Not just because it’s decidedly uneventful for the first four decades or so (apart from the usual stuff – saying clever things as a toddler, enduring the “let’s get Steve and his older brother matching sailor suits, won’t that be cute?” miscues of otherwise wonderful parents, leaving home, getting married, having kids, taking the occasional vacation, discovering unique ways to incorporate bacon into daily life), but because some of the story, particularly the season that begins just after those first four decades, features choices and consequences and events that, if published, could end up hurting Real Life People.
No matter how redemptive the story might ultimately be, a memoir that begins, “I fell in love with someone who was not my spouse,” is fraught with potential to damage friends and family members and others who don’t care to remember what happened “way back when.” Could such a book be helpful to people struggling with a similar situation? Probably. Cautionary tales have merit, to be sure. But I’m not telling you mine.
You’re distracted, aren’t you.
You’re wondering if that opening line is indeed from my unwritten memoir. Let’s take a closer look at this distraction for a moment. Look beyond the base curiosity that feeds our strange hunger for rumor. In just one sentence we see the edges of something that makes us squirm: even the best fall down sometimes. [Hat tip to Howie Day’s “Collide.”]
Don’t turn away just yet. Look deeper. Beneath the true story of a man who falls in love with someone who isn’t his wife is something called longing. I’m not going to use this space to tell you the “right and wrong” ways to deal with longing. [Feel free to bombard me with emails about “boundaries” if you must. Then take a real close look at why you feel so compelled to bombard me with emails about boundaries.] I’m not even going to try and define longing here. But you know it, don’t you. You know what it is.
It is a truth.
Though I choose not to tell my true story, I still feel compelled to write. (Hey, I’m a writer. It’s what we do.) And that, my virtual friends, is why I write fiction – short stories you can read here (if you have a strong stomach for angst and don’t mind digging a bit to find the hints of hope in the pain) – and a novel, which will finally get stamped with “The End” by summer if all goes well.
Let me make something abundantly clear: I’m not writing my “true story” in novel form. For the record, I don’t think that’s such a good idea for writers. But I am telling the truth. The truth of longing. The truth of what it feels like to be lost. Of what it feels like to be desired. Of what it feels like to be forgotten. Of what it feels like to wait. Of what it feels like to sip grace.

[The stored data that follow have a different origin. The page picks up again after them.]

Computed values

Formula	Space group	Case	Theory	Remark	Result
monoclinic HfO₂	P2₁/c, #14	W dopant on a Hf site, charge-state-specific ground-state geometry	DD-r2SCAN	the supercell may bias an open shell's anisotropy; not checked against measurements	lowest principal elastic dipole moment at charge +1 and EF = Ev (positive sign: defect expands the lattice) -10.5 eV; intermediate principal value of the elastic dipole tensor (positive = expansive) for charge state +1, Fermi level at the VBM -5.1 eV; largest elastic dipole eigenvalue at charge +1, Fermi energy at the valence-band maximum (positive if the lattice expands) -3.8 eV
a-In–Ga–Zn–O with cation ratio In:Ga:Zn = 2:2:1	-	Ga atom (bonded to 4 O; 3.79 Å from the defect) at interstitial H (charge +1; as a hydroxyl; nearest metals Ga at 2.4 Å, Ga at 2.4 Å, In at 2.9 Å, In at 3.1 Å and Ga at 3.1 Å)	r²SCAN	such values missed their lab check; a learned potential made the glass	C_Q(⁷¹Ga) 11.8 MHz; electric field gradient asymmetry parameter 0.81
fluorine incorporated in place of oxygen in an amorphous oxide of In, Ga and Zn in the atomic ratio 2:1:3	-	O site originally coordinated by two Zn at 1.88 and 1.92 Å and one In at 2.04 Å	r²SCAN	a learned potential made the glass; not checked against measurements; one site in one model; in a larger cell the conduction band may take its electrons	charge-state transition level (−/+) under the CBM -0.88 eV
reaction HCl* → Cl* + H* on Si-terminated C54-TiSi2(111) precovered with 8.8 Si per nm²	-	in-plane cell area 1.36 nm²	r2SCAN+rVV10//rev-vdW-DF2	not checked against measurements	surface reaction energy ΔE, each adsorbate in its own cell -1.14 eV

These truths are universal – and such universal truths are exactly what make a novel both believable and compelling.
I’m sure you’ve read novels that resonate with you. Maybe you couldn’t articulate exactly what it was that captured you, but you knew that this novelist was telling the truth. I suspect you’ve also read a few books that have had the opposite effect – you simply couldn’t relate to the characters or the storyline. Why? I’d bet the story was a little short on truth.
If you want to be a good writer – a writer who connects with readers, you have to get in touch with the truth below the true. Fair warning: getting to the truth below isn’t always fun – in fact, the journey can be ugly and scary and dangerous. But ignore it at your own peril as an author.
Tell whatever story you want, be it a mystery or fantasy or historical romance. Make up characters and plot lines as far removed from your own true story as the fiction demands. Hey, that’s part of the fun of being a writer. You can go anywhere.
Just be sure to tell the truth when you get there.